Task statement:
Starting at the line containing "## (0001)-oriented MgZn₂N₂" and ending at the line containing "SnCa$_2$GeSe$_4$ & P2/m", print every line of the material below exactly, both ends included, and stop there.

Exercise materials:
§

Computed values

crystal & symmetry & method & refractive index n & n$_{max}$ − n$_{min}$ & expt. \\
\hline
MgTaO(PO$_{4}$)F$_{2}$ & Cmce, orthorhombic & r2SCAN, of the electrons alone, at long wavelengths & 1.724 & 0.302 & - \\
Cs$_{3}$LuF$_{6}$ & Fm$\bar{3}$m, cubic & r2SCAN, of the electrons alone, at long wavelengths & 1.465 & 0.000 & - \\
NaTe$_{2}$O$_{6}$ & P1, triclinic & r2SCAN, of the electrons alone, at long wavelengths & 1.875 & 0.442 & - \\
Sb$_{2}$SiO$_{5}$ & P2$_{1}$/c, monoclinic & PBEsol, of the electrons alone, at long wavelengths & 2.019 & 0.288 & - \\
SrCuSF & Cmme, orthorhombic & r2SCAN, of the electrons alone & 2.180 & 0.394 & - \\
MgThO3 & Pnma & r2SCAN, of the electrons alone, at long wavelengths & 2.065 & 0.030 & - \\
BaAu2O4 & I41/a & r2SCAN, of the electrons alone, at long wavelengths & 2.420 & 0.354 & - \\
CsTaWO$_{6}$ & Cm, monoclinic & r2SCAN, of the electrons alone, at long wavelengths & 2.040 & 0.211 & - \\
Cs$_{2}$Li$_{2}$ZrPo$_{4}$ & C2/m, monoclinic & r2SCAN, of the electrons alone, at long wavelengths & 2.916 & 0.993 & - \\
LuAlF$_{6}$ & Pn$\bar{3}$, cubic & r2SCAN, of the electrons alone, at long wavelengths & 1.397 & 0.000 & - \\
potassium dititanate & C2/m, monoclinic & r2SCAN, of the electrons alone, at long wavelengths & 1.829 & 0.114 & - \\
PdPtP$_{4}$ & P2$_{1}$/c, monoclinic & r2SCAN, of the electrons alone, at long wavelengths & 4.700 & 0.036 & - \\
LiYO$_{2}$ & R$\bar{3}$m, rhombohedral & r2SCAN, of the electrons alone & 1.898 & 0.185 & - \\
VReO$_{6}$ & C2, monoclinic & r2SCAN, of the electrons alone & 2.391 & 0.600 & - \\
lithium fluoride & R3m, rhombohedral & r2SCAN, of the electrons alone, at long wavelengths & 1.353 & 0.003 & LiF (Fm-3m): refractive index 1.392 (single crystal, average index) \\
Sr$_{3}$Ta$_{2}$O$_{8}$ & Pm, monoclinic & r2SCAN, of the electrons alone, at long wavelengths & 1.924 & 0.133 & - \\
KPbF3 & R3c & r2SCAN, of the electrons alone, at long wavelengths & 1.612 & 0.001 & - \\
Ba3Lu4(PO4)6 & P21 & r2SCAN, of the electrons alone, at long wavelengths & 1.685 & 0.011 & - \\
NaBaFeH7 & C2221 & r2SCAN, of the electrons alone, at long wavelengths & 1.861 & 0.014 & - \\
RhBO3 & R-3c & r2SCAN, of the electrons alone & 2.628 & 0.130 & - \\
ZrO2 & P42/nmc & r2SCAN, of the electrons alone, at long wavelengths & 2.252 & 0.132 & ZrO2 (baddeleyite, P21/c): size of the birefringence 0.07 (greatest minus least index); ZrO2 (tetragonal, P42/nmc): refractive index 2.05 (film, visible region, approximate) \\
LiNdTi$_{2}$O$_{6}$ & Pmc2$_{1}$, orthorhombic & r2SCAN, of the electrons alone, at long wavelengths & 2.270 & 0.093 & - \\
Ba3Al2As4 & Pnma & r2SCAN, of the electrons alone, at long wavelengths & 2.906 & 0.102 & - \\
Ca$_{2}$Ag$_{2}$Sn$_{2}$Te$_{5}$ & P3m1, trigonal & r2SCAN, of the electrons alone & 3.720 & 0.695 & - \\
DFT results

formula & space group & case & functional & result \\
\hline
TiSiNbGe3 & C2 & neutral Ge vacancy (next to 3 Ge, 3 Nb, 2 Si and 2 Ti), 36-atom cell & HSE06 & density of states within about 0.4 eV of the Fermi energy 0.285 states/eV per atom \\
monoclinic IrMgNa$_{2}$O$_{4}$ & P2/m, No. 10 & N$_\text{O}$ defect (6-fold site), 6.25% N doping & r2SCAN & density of states within about 0.4 eV of the Fermi energy 0.280 states/eV per atom; spin polarisation of the electronic states near the Fermi level -49.14 %; net spin magnetization integrated over the cell 4.934 μ_B; maximum local spin moment 0.717 μ_B \\
monoclinic In$_{6}$Pd$_{6}$Ca & C2/m, No. 12 & V$_\text{In}^{×}$ defect (14-fold site), supercell of 26 atoms & rev-vdW-DF2 & density of states within about 0.4 eV of the Fermi energy 0.464 states/eV per atom \\
rhombohedral Ti$_{5}$Nb$_{3}$C$_{8}$ & R3m, No. 160 & - & r2SCAN & density of states within about 0.4 eV of the Fermi energy 0.253 states/eV per atom \\
tetragonal Ga$_{2}$Ru$_{2}$LaB & P4/mmm, No. 123 & Li$_\text{Ga}$ defect, 1 out of 8 & PBEsol & density of states within about 0.4 eV of the Fermi energy 0.413 states/eV per atom \\
Nb2Sn2Te5SSe2 & Cm & - & HSE03 & density of states within about 0.4 eV of the Fermi energy 0.310 states/eV per atom \\
tetragonal Al$_{2}$Ag$_{2}$Ba & P4/nmm, No. 129 & - & HISS & density of states within about 0.4 eV of the Fermi energy 0.504 states/eV per atom \\
tetragonal BiInAu$_{4}$Sb$_{2}$ & I4/mmm, No. 139 & As$_\text{Bi}$ defect, 1 out of 4 & HSE06 & density of states within about 0.4 eV of the Fermi energy 0.402 states/eV per atom \\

First-principles data

## InTi₈Sn₇F₄₈ [P4/mmm, No. 123]
HSE06 results
calculated band gap: 1.9 eV

## (0001)-oriented TbH₂Cl surface [R3̄m, No. 166]
r²SCAN+rVV10 results
remark: 4f levels left out
semilocal electron affinity: 3.34 eV
semilocal ionisation energy: 5.40 eV

## Mg₂HfO₄ [R3̄m, No. 166]
r²SCAN+rVV10 results
net moment: 0.0 μB/atom

## GeSe [R-3m]
G0W0 from r²SCAN (with r²SCAN's spin-orbit coupling added) results
calculated least direct gap by G0W0 with spin-orbit coupling: 0.64 eV
calculated excess of the least direct gap over the band gap by G0W0 with spin-orbit coupling: 0.15 eV

## PbBiVO₅ [P1̄, No. 2]
HSE06 results
calculated least direct gap: 4.06 eV

## Tl₃Sc₅O₁₂ [R3, No. 146]
r2SCAN results
net moment: 0.0 μB/atom

## (101̄1)-oriented ScRu₃Be₂Al₆ surface [P6/mmm, No. 191]
PBEsol results
work function: 4.0 eV

## Cs₅LaBi₄Te₁₀ [Cmcm, No. 63]
HSE06 results
calculated band gap: 2.0 eV

## tetragonal YOF [P4/nmm]
r2SCAN results
energy of formation: -4.2 eV/atom
measured: YOF (R-3m): formation enthalpy = -1235 kJ/mol (powder, 298 K, oxide melt drop solution calorimetry)

## SnTe2 [P-3m1], (01-13) surface
r2SCAN results
work function: 5.3 eV

## ZnAl2Te4 [Pmn21]
r2SCAN results
calculated band gap: 1.9 eV

## Ba₂AlTaO₆ [Fm3̄m, No. 225]
r2SCAN results
calculated least direct gap: 4.12 eV

## (010)-oriented MgTiN₂ surface [Pnma, No. 62]
r2SCAN results
remark: on (010), C next to Ti, H to N
energy of CH4's fragments side by side in r2SCAN: 0.95 eV

## tetragonal BaSnF₄
r²SCAN+U results
bulk modulus: 26 GPa

## (211)-oriented HfFeCo surface [Imma, No. 74]
r2SCAN results
work function: 4.0 eV

## Ag₁₅Hg(AsO₄)(SO₄)₃Te₄ [R3, No. 146], neutral silver vacancy (V_Ag), Ag-rich
r2SCAN results
defect formation energy: 1.0 eV

## VSiO₃ [R3̄, No. 148]
r²SCAN+U results
bulk modulus: 228 GPa

## V₂Sb₂O₇ [P2₁/c, No. 14]
r²SCAN+U results
remark: the magnetic order is undecided
largest atomic moment: 0.70 μB
magnetisation: 0.00 T
lead of parallel spins over the best other order: -1 meV per magnetic atom

## TlScSiS₄ [P2₁, No. 4]
r2SCAN results
volume: 23 Å³/atom

## Ba₃Sr₉Bi₄I₆Br₆ [C2, No. 5]
HSE06 results
calculated band gap: 2.1 eV

## Ca₃AlO [Pm3̄m, No. 221]
r2SCAN results
remark: the magnetic order is undecided
net moment: 0.1 μB/atom

## PtSbSiS4Br3 [P-1], B on Si's site
the study of a defect (r²SCAN+rVV10, along one configuration coordinate) results
room-temperature width of the acceptor's emission band: 0.32 eV
defect's Huang-Rhys factor: 13.0

## Ca₂In₂AlAs₃Te [P6₃mc, No. 186]
r²SCAN+rVV10 results
energy of formation: -0.9 eV/atom

## (0001)-oriented MgZn₂N₂ surface [P3̄m1, No. 164]
r2SCAN results
surface energy: 0.7 J/m2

Simulation summary

Compound & Space group & Case & Method & Remark & Result \\
\hline
SnCa$_2$GeSe$_4$ & P2/m & (001) biaxial strain, ε = -2.25% & AK13 & - & computed energy band gap 1.89 eV \\
RuHCl$_6$ & C2/m & pressure: 2 GPa & PBEsol & - & net magnetization 0.00 μB per atom \\
Sn$_5$SSe$_2$Te$_2$ & R3m & in the Ge$_5$SSe$_2$Te$_2$ lattice & LDA & - & density of states within about 0.2 eV of the Fermi energy 0.125 states/eV per atom \\
GaP & P6$_3$/mmc & - & PET-OMAD-S (machine-learned potential) & - & relative energy vs. the sphalerite-type polymorph 377.6 meV/atom \\
FrLiCdTeSe & C2221 & - & PBEsol & - & incompressibility 22 GPa \\
Ni$_2$Nd$_2$GeSi & P$\bar{6}$m2 & - & PET-OMat-S (machine-learned potential) & - & stiffness matrix element C44 38.22 GPa; VRH Poisson's ratio 0.347; polycrystalline longitudinal elastic wave velocity v$_l$ 4.356 km/s; polycrystalline transverse sound velocity 2.107 km/s; elastic-constant Debye temperature T$_D$ 259.7 K \\
Pd$_7$V & Fm$\bar{3}$m & - & PET-OMat-S (machine-learned potential) & - & mean atomic volume 15.0 Å3/atom \\
NbTa2 & Fd-3m & on the lattice of ZrTa2 & r2SCAN & doubtful & electrical resistivity at 300 K 124.5 uOhm cm \\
Computed values

revPBE gives HfSeS in Cm, No. 8 (remark: doubtful: it includes the strain energy of another functional's geometry) a ΔE_mix vs. P-3m1 HfSe2 and P-3m1 HfS2 of -1.017 meV/atom.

First-principles data

Im-3m Fe(110) on P4/nmm ZrSiS(001) / r²SCAN+rVV10 / work of separation W_sep 2.10 J m-2 / closest atomic contact across the interface 2.21 angstrom / contact potential 0.31 eV
fcc Pd(110)/cubic SiGe(110) contact / r²SCAN+rVV10 with HSE06 band edges (remark: this method failed a lab check: a barrier's change between two metals on one substrate) / Schottky barrier to the conduction band 0.78 eV / Schottky barrier to the valence band 0.23 eV
rhombohedral InSe(0001)/orthorhombic CrSBr(001) junction / r²SCAN+rVV10 / work of separation W_sep 0.20 J m-2 / closest atomic contact across the interface 3.64 angstrom / interface dipole -0.03 eV
L12 NbRh₃(110)/trigonal Si₃N₄(101̄0) junction / r²SCAN+rVV10 / closest atomic contact across the interface 2.12 angstrom / interface dipole -1.52 eV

formula & space group & theory & remark & E$_f$ [eV per atom] \\
\hline
W$_2$ZrTiN$_4$ & #156 & SCAN & doubtful: it includes the strain energy of another functional's geometry & -0.91 \\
At the LDA level, hexagonal CuSc6SeTe in No. 189 (remark: doubtful: it includes the strain energy of another functional's geometry) shows a total-energy difference E − E(ordered P-6) of 1.542 meV atom⁻¹.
When C7H5P in Pc (+1% uniaxial strain along [010]) is calculated with r²SCAN0 (remark: doubtful: the cell may not be fully relaxed), the theoretical electronic band gap is 4.61 eV.

We ran HSE03 on Mo in No. 225 (remark: doubtful: it includes the strain energy of another functional's geometry) and found that its structural energy difference ΔE relative to the bcc phase is 549.5 meV/atom.

We ran GW (G₀W₀@HSE06) on Nb2BaLi2O7 in No. 139 and found that its theoretical direct band gap is 3.704 eV.

When TlCs2Cl5 in No. 107 (under uniaxial strain of +1.5% in the [110] direction, other dimensions fixed) is calculated with HSE06, the theoretical direct band gap is 3.723 eV, the hole effective mass (harmonic mean over directions) is 2.909 m0, the E_strained − E_unstrained is 0.078 meV/atom and the axial stress under uniaxial loading (tensile positive) is 0.139 GPa.

We ran HSE06 on Ti4Sn3SrO12 in No. 38 (under an applied pressure of 12 GPa) and found that its theoretical electronic band gap is 1.86 eV.

When Ag2LaSrSi2 in No. 51 (constrained to the SrLaZn2Si2 lattice) is calculated with r²SCAN, the mean nearest-neighbour distance is 2.717 Å and the mean Ag-site bond distance (CN = 3) is 2.442 Å.

When Pd6NbTa in No. 11 (under an applied pressure of 2 GPa) is calculated with r²SCAN, the volume per atom is 15.2 Å³/atom.

We ran evGW@r²SCAN on AlGa4BP6 in No. 156 and found that its theoretical direct band gap is 1.732 eV.

We ran PBEsol on PbCuTiH6 in F-43m and found that its formation enthalpy is 0.22 eV/atom.

When GaTaHfC in No. 164 is calculated with LAK (remark: doubtful: it includes the strain energy of another functional's geometry), the formation enthalpy is -0.68 eV/atom.

We ran LDA+SOC on TiZr3Sb4 in No. 156 and found that its mean density of states in a window of roughly ±0.2 eV centred on E_F is 0.491 states/eV per atom.

We ran HSE06 on Cd2Mg2SSe3 in No. 156 and found that its bulk elastic modulus is 52 GPa.

We ran PBEsol+DMFT on GaVSe4 in P-1 and found that its maximum long-time d-shell magnetic moment in the paramagnetic phase is 0.570 μ_B, its largest instantaneous d-shell moment m_inst is 1.951 μ_B and its mass enhancement factor is 1.387.

When Pb3CdS4 in P4/mmm is calculated with r²SCAN, the formation enthalpy is -0.65 eV/atom.

When Sn3TaS8 in No. 164 is calculated with r²SCAN+rVV10, the mean density of states in a window of roughly ±0.4 eV centred on E_F is 0.172 states/eV per atom.

We ran r²SCAN on TlSe-type GaInTe2 in No. 140 ((100)-plane biaxial strain: -1%) and found that its E_strained − E_unstrained is 1.132 meV/atom and its mean in-plane normal stress in the tension-positive convention is -0.564 GPa.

amorphous InGaZnO4 of low density (5.24 g/cm³), O atom (neighbours Ga at 2.05 Å (which has 5 O), In at 2.16 Å (5 O), In at 2.21 Å (4 O), In at 2.23 Å (5 O); 2.44 Å from the defect) at an O vacancy (charge 0; the missing O was bonded to 2 In and 1 Ga; nearest metals In at 2.4 Å, In at 2.5 Å, Ga at 3.1 Å, Ga at 3.4 Å and In at 3.5 Å) by r²SCAN (remark: such values missed their lab check; a learned potential made the glass) => ¹⁷O quadrupolar coupling constant C_Q 1.10 MHz, asymmetry parameter of the nuclear quadrupole interaction 0.66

According to DFT-HSE06, rhombohedral CdGa<sub>4</sub>Bi<sub>4</sub>S (space group R3m) has a calculated band gap of 0.0 eV.

According to DFT-HSE06, the (110) surface of Ba3O2 (space group I41md) (10.9 Å film) has a calculated band gap of 0.0 eV.

At the DFT-HSE06 level, a (010) slab of Fe<sub>5</sub>Ni (approximately 15 Å thick, {110} in cubic notation, with chromium replacing the outermost iron) shows a calculated band gap of 0.0 eV.

At the MS-PBEl level, a (101) slab of SrRuGa (ca. 8 Å thick, in the ordered crystal's own setting, outermost Ga sites occupied by Ge) shows a calculated band gap of 0.0 eV.

At the WC level, tetragonal BeCd<sub>3</sub>Te<sub>4</sub> (space group I-42m) shows a calculated band gap of 1.0 eV.

According to DFT-HSE06, the (100) face of tetragonal VMoN (space group P4/nmm) (5.8 Å thick film) has a calculated band gap of 0.0 eV.

At the r2SCAN+SOC level, orthorhombic V<sub>3</sub>Mo (space group Cmcm) shows a calculated band gap of 0.0 eV.

According to DFT-HSE06, triclinic ZnGa<sub>2</sub>SeTe<sub>3</sub> (space group P1) has a calculated band gap of 1.8 eV.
Computed values

PBE0@PBE gives an isolated sheet of Sb2Se3 (space group #62) (2L) an electron affinity of 3.77 eV. In the lab, Sb2Se3 (Pnma) shows an electron affinity of 4.15 eV.
PBE+D3(BJ) predicts that an isolated sheet of tetradymite-type Sb2SeTe2 (thickness 1 layer) has an electron affinity of 4.21 eV.
PBE+D3(BJ) predicts that a sheet of monoclinic InSe (space group C2/m) (3 layers) has an electron affinity of 4.09 eV. In the lab, InSe (layered, R3m) shows an electron affinity of 4.45 eV (few layers).
LDA gives Cd3Zn2S3Se2(11-20) (space group #160) (thickness t = 4.1 Å) an electron affinity of 3.78 eV.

Computed values

1. gaseous ReCl, name: rhenium monochloride: B2GP-PLYP-D3(BJ)//ωB97X-D3(BJ) (remark: not checked against measurements) anion VDE 1.93 eV
2. gaseous Ru(allyl), name: (allyl)ruthenium: B2GP-PLYP-D3(BJ)//ωB97X-D3(BJ) (remark: not checked against measurements; a ground state's spin is unsure; lacks the spin-orbit correction; not a one-electron transition, so may not be a spectrum's first strong band) anion VDE 0.33 eV
3. gaseous NbH3, name: niobium trihydride: CCSD(T)//ωB97X-D3(BJ) (remark: not checked against measurements) anion VDE 1.47 eV
4. gaseous C6HF5, name: pentafluorobenzene: PBE0-D3(BJ)//ωB97X-D3(BJ) (remark: not checked against measurements) anion VDE 1.46 eV
5. gaseous Si(iBu)F3, name: trifluoro(isobutyl)silane: ωB97M-V//ωB97X-D3(BJ) (remark: not checked against measurements; the ion is at best metastable) anion VDE 1.59 eV
6. gaseous CoO, name: cobalt monoxide: ωB97M-V//ωB97X-D3(BJ) (remark: not checked against measurements; the double hybrid and the other functionals disagree; a ground state's spin is unsure) anion VDE 1.59 eV
7. gaseous RuCl3Br, name: bromotrichlororuthenium: ωB97M-V//ωB97X-D3(BJ) (remark: not checked against measurements) anion VDE 4.97 eV
8. gaseous SiH3Cl, name: chlorosilane: PBE0-D3(BJ)//ωB97X-D3(BJ) (remark: not checked against measurements; the ion is at best metastable) anion VDE 1.89 eV
9. gaseous SeCl(SMe), name: chloro(methanethiolato)selenium: CCSD(T)//ωB97X-D3(BJ) (remark: not checked against measurements; spin-contaminated) anion VDE 2.89 eV
10. gaseous WF3, name: tungsten trifluoride: r2SCAN-D4//ωB97X-D3(BJ) (remark: not checked against measurements) anion VDE 1.20 eV
11. gaseous Y(EtCp), name: (ethylcyclopentadienyl)yttrium: PBE0-D3(BJ)//ωB97X-D3(BJ) (remark: not checked against measurements) anion VDE 0.58 eV
12. gaseous CoO(OH)2, name: dihydroxooxocobalt: ωB97M-V//ωB97X-D3(BJ) (remark: not checked against measurements; spin-contaminated) anion VDE 3.92 eV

§

Exercise response:
## (0001)-oriented MgZn₂N₂ surface [P3̄m1, No. 164]
r2SCAN results
surface energy: 0.7 J/m2

Simulation summary

Compound & Space group & Case & Method & Remark & Result \\
\hline
SnCa$_2$GeSe$_4$ & P2/m & (001) biaxial strain, ε = -2.25% & AK13 & - & computed energy band gap 1.89 eV \\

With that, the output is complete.